**BRIEF**: According to the Humans review below, what lie does Hester tell when she turns up on Laura's doorstep?

Humans S02E08 “Episode Eight” REVIEW

Humans S02E08 “Episode Eight” REVIEW

0 comments 📅19 December 2016, 17:17

Humans S02E08 “Episode Eight” REVIEW


stars 4.5
Finished airing in the UK on Channel Four, Sundays

Writers: Jonathan Brackley, Sam Vincent
Director: Mark Brozel

Essential Plot Points:

  • Misery abounds.
  • Leo and the synths are reeling from last week’s massacre at Qualia. Karen mourns Pete, standing on her balcony, looking rather suicidal. And Joe isn’t happy at all.
  • He talks to Laura about his concerns for their family. Their roles have now totally reversed since the show began, in that he’s had enough of synths and even suggests leaving Laura to get away from them, while she’s recognised that they are important to her and the children.
  • Joe leaves, and Laura realises their marriage is all but over.
  • Hester turns up on Laura’s doorstep, lies that Mia sent her, and gets invited in. Uh-oh.
  • Dr Morrow tells V she can’t get her a body after all, as she’s realised that the conscious synths are too human to kill. V doesn’t care; she’s evolved beyond needing a body anyway. She says goodbye to her “mum”and heads off into the wilds of the internet, leaving Athena in tears.


  • Mattie calls her mum and finds out that Hester is there. She warns Laura to leave, but it’s too late: Hester holds her hostage and demands that Leo get his ass over to the house.

**SUPPLIED RECORDS**:
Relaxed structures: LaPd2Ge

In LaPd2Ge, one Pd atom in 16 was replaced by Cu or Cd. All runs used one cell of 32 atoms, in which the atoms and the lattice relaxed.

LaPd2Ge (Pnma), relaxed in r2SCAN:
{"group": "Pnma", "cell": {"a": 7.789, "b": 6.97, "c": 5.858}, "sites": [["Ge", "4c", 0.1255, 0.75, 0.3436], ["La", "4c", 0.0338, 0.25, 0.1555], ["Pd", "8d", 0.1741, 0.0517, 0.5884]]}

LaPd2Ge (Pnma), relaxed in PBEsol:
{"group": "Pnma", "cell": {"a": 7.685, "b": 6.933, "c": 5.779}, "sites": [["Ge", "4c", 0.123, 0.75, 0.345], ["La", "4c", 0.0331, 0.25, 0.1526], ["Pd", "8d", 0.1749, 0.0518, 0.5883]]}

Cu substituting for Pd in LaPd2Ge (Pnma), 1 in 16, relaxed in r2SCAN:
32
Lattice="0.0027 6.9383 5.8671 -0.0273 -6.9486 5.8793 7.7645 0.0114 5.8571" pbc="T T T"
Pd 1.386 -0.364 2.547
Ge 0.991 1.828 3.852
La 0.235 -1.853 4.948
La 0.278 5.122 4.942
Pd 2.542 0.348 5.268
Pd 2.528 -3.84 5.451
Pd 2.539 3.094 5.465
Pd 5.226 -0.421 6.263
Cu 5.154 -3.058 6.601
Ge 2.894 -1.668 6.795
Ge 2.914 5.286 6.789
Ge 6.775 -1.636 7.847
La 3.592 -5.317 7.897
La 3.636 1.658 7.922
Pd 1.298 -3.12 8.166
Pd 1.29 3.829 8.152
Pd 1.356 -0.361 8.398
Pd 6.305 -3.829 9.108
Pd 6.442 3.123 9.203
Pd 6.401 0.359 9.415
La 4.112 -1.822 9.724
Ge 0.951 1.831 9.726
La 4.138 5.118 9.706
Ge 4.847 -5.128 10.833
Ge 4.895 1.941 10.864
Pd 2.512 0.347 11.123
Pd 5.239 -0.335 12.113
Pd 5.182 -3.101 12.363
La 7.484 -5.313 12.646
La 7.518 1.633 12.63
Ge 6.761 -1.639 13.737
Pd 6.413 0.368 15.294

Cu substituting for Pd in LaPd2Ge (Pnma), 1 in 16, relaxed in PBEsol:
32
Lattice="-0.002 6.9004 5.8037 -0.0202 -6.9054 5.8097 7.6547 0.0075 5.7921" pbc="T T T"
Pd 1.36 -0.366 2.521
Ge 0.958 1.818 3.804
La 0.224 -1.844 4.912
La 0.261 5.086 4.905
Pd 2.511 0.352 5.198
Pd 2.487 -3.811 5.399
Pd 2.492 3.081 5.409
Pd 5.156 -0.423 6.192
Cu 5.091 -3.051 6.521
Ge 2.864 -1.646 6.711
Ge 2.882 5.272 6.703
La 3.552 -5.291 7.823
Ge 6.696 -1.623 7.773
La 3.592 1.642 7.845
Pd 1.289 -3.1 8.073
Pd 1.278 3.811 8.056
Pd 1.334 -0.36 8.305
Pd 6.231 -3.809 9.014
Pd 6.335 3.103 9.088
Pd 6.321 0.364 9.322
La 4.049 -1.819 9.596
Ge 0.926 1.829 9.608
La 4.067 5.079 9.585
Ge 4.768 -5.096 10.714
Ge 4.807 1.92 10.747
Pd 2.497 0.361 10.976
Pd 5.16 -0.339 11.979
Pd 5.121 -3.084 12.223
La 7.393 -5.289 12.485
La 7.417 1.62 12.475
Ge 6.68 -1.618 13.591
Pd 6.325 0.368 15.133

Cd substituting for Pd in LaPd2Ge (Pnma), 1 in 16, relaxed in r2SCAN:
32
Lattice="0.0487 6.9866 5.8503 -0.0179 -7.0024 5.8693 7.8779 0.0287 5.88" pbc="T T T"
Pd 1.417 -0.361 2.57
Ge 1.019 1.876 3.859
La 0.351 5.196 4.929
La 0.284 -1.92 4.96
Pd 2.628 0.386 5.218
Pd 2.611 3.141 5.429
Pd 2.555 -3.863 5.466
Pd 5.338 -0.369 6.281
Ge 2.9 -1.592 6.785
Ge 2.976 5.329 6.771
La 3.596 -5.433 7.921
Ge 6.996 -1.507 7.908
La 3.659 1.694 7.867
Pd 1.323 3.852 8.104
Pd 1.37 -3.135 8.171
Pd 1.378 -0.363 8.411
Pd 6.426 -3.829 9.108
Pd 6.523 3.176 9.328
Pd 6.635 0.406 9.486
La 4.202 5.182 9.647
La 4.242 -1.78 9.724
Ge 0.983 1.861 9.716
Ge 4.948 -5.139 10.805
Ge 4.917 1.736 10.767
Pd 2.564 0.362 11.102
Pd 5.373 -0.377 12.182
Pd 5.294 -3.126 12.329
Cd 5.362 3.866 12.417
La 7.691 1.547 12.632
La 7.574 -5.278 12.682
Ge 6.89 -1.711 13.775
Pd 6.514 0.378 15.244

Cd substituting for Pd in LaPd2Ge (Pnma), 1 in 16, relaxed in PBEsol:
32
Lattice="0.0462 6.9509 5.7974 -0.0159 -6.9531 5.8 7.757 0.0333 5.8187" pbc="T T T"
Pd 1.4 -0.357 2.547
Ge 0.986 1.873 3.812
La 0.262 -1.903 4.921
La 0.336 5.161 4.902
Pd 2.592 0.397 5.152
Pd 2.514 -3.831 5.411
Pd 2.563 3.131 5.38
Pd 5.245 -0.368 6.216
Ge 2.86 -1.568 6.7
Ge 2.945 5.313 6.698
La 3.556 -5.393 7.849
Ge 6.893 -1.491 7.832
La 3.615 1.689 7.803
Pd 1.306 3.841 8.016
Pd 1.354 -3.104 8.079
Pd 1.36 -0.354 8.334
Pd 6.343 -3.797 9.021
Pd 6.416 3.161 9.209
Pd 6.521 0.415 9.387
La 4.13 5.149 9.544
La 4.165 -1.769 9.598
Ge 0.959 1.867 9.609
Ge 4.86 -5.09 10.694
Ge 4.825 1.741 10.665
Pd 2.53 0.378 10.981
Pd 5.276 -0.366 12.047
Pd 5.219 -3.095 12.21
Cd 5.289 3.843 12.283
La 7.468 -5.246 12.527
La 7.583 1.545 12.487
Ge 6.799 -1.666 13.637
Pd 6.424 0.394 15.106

**WORKED SOLUTION**: She claims that Mia sent her.